Subject: Folk Metal From: GUEST,rustymahone Date: 29 Jun 00 - 07:48 PM I know it exists, but is it a good or bad thing. Comments welcome! |
Subject: RE: Help: Folk Metal From: Mbo Date: 29 Jun 00 - 07:53 PM Good thing! Good thing!!! --Mbo |
Subject: RE: Help: Folk Metal From: GUEST,Auxiris Date: 30 Jun 00 - 04:21 AM 'Scuse me, but what is "folk metal"? Is it someone playing a National or all-metal Dobro guitar? cheers, Aux |
Subject: RE: Help: Folk Metal From: Mooh Date: 30 Jun 00 - 05:58 AM If I understand what you're referring to, I like it. My only complaint is that this sort of thing can be gratuitous self parody, or a cover for questionable tastes, styles, and interpretation.

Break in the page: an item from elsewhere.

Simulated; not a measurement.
{"formula": "Zr8Co3Zn", "space_group": "C222", "property": "electric field gradients and quadrupole couplings", "method": {"name": "r²SCAN", "program": "dft", "known_error": "In our tests on 74 crystals, none a known magnet or with a U, 83 quadrupole couplings lay typically 10% from the measured ones, but small ones can be far off, and in four salts with nearly degenerate d orbitals Fe's Mössbauer splittings were mostly 1.6 to 3 times too large."}, "notes": ["The gradients are for atoms at rest. Vzz is the tensor's principal value of largest size. A coupling is the size of eQVzz/h, for the isotope's tabulated quadrupole moment Q (Stone, IAEA, INDC(NDS)-0833, 2021). A site's number counts its element's sites in the structure's order.", "The gradients are those of the magnetic state, whose order, uneven filling of the orbitals or slight distortion can give a site a gradient or an asymmetry that the structure's symmetry forbids. Where it makes a site's atoms differ, the largest is given. An NQR line leaves out the hyperfine field of that order, which would split it.", "The remaining notes are on the crystal's structure and ground state.", "r²SCAN puts the magnetic metals Cr, Fe and Co too low in energy beside many of their compounds, so one that has been made can seem unstable, most of all where that element is among its competing phases.", "r²SCAN can give a metal moments that are too large, or that the real one lacks, and can choose the wrong order."], "caution": "Some of these results are doubtful; see the notes after them.", "structure": {"cell": {"a": 5.412, "b": 9.286, "c": 8.991}, "sites": [["Zr", "4k", 0.25, 0.25, 0.5848], ["Zr", "4k", 0.25, 0.25, 0.9191], ["Zr", "8l", 0.2473, 0.4158, 0.2375], ["Co", "2a", 0, 0, 0], ["Co", "2b", 0, 0.5, 0], ["Co", "2c", 0.5, 0, 0.5], ["Zn", "2d", 0, 0, 0.5]], "relaxed_in": "r²SCAN", "starting_structure": "a calculated one, made by putting other elements into a structure from the Materials Project or the Crystallography Open Database and relaxing it with the learned potential PET-OMat"}, "values": {"sites": {"Zr1": {"Vzz_1e21_V_per_m2": 8.02, "asymmetry": 0.64, "isotope": "91Zr", "quadrupole_coupling_size_MHz": 34.1, "highest_NQR_line_MHz": 9.58}, "Zr2": {"Vzz_1e21_V_per_m2": 11.2, "asymmetry": 0.73, "isotope": "91Zr", "quadrupole_coupling_size_MHz": 47.6, "highest_NQR_line_MHz": 13.2}, "Zr3": {"Vzz_1e21_V_per_m2": -6.21, "asymmetry": 0.89, "isotope": "91Zr", "quadrupole_coupling_size_MHz": 26.4, "highest_NQR_line_MHz": 7.12}, "Co1": {"Vzz_1e21_V_per_m2": 3.08, "asymmetry": 0.64, "Vzz_axis": "along c", "isotope": "59Co", "quadrupole_coupling_size_MHz": 31.2, "highest_NQR_line_MHz": 6.41}, "Co2": {"Vzz_1e21_V_per_m2": 4.05, "asymmetry": 0.61, "Vzz_axis": "along c", "isotope": "59Co", "quadrupole_coupling_size_MHz": 41.1, "highest_NQR_line_MHz": 8.48}, "Co3": {"Vzz_1e21_V_per_m2": 0.82, "asymmetry": 0.89, "Vzz_axis": "along a (towards a neighbouring Zn)", "isotope": "59Co", "quadrupole_coupling_size_MHz": 8.34, "highest_NQR_line_MHz": 1.63}, "Zn": {"Vzz_1e21_V_per_m2": 1.37, "asymmetry": 0.73, "isotope": "67Zn", "quadrupole_coupling_size_MHz": 4.03, "highest_NQR_line_MHz": 1.12}}}, "ground_state": {"method": "r²SCAN", "program": "dft", "energy_above_hull_meV_per_atom": 66, "magnetic_order": "ferromagnetic"}, "notes_on_the_results": {"notes": ["By Löwdin's projections, Co1's d orbitals hold 7.93 electrons, and dxy + dx²−y² − (dxz + dyz)/2 − dz² is −0.04, with z along the axis of Vzz; Co2's d orbitals hold 7.90 electrons, and dxy + dx²−y² − (dxz + dyz)/2 − dz² is −0.01, with z along the axis of Vzz; Co3's d orbitals hold 7.85 electrons, and dxy + dx²−y² − (dxz + dyz)/2 − dz² is +0.01, with z along the axis of Vzz. These counts move charge from anions to cations, so they compare only between sites with like neighbours, and to about 0.03 electron. A positive imbalance makes Vzz more positive, but uneven p orbitals, which aren't counted, often outweigh it.", "At Zr1, Zr2, Zr3 and Zn, a coarser mesh of k-points may change the gradient by up to a quarter, or by 0.04 × 10²¹ V/m² where it is small.", "Where the asymmetry is near 1, Vzz's sign and axis say little."]}, "run_times": {"this_property": ["r²SCAN single point with electric field gradients, 2 runs (12 atoms, spin-polarised): 2.1 min (384 k-points) and 4.3 min (864 k-points) on 16 vCPUs (AMD EPYC).", "r²SCAN single point (12 atoms, 384 k-points, spin-polarised): 2.5 min on 16 vCPUs (AMD EPYC).", "Together these used 2.4 vCPU-hours."]}}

If it's well done, it brings the music to the masses like every other tradition, so I can't complain...Mooh. |
Subject: RE: Help: Folk Metal From: Scabby Douglas Date: 30 Jun 00 - 06:28 AM If what you are raising is the use of electric guitars, electronic instruments, heavy-duty amplification, the marrying of modern or rock rhythms to traditional/folk songs or music..... isn't it about 30 years too late to be asking this question? I mean, Steeleye Span, Fairport Convention, right through to Runrig, Capercaillie, Steve Earle, Wolfstone It's part of the mainstream, now not really an offshoot any more... at least in Celtic music... Or is that not how it's seen? Tell me , tell me |
Subject: RE: Help: Folk Metal From: GUEST,Suetonius Date: 30 Jun 00 - 10:17 AM so, what is this? Spandex, mascara, big hair, on pudgy middle-aged guys with beards? somebody clue me in...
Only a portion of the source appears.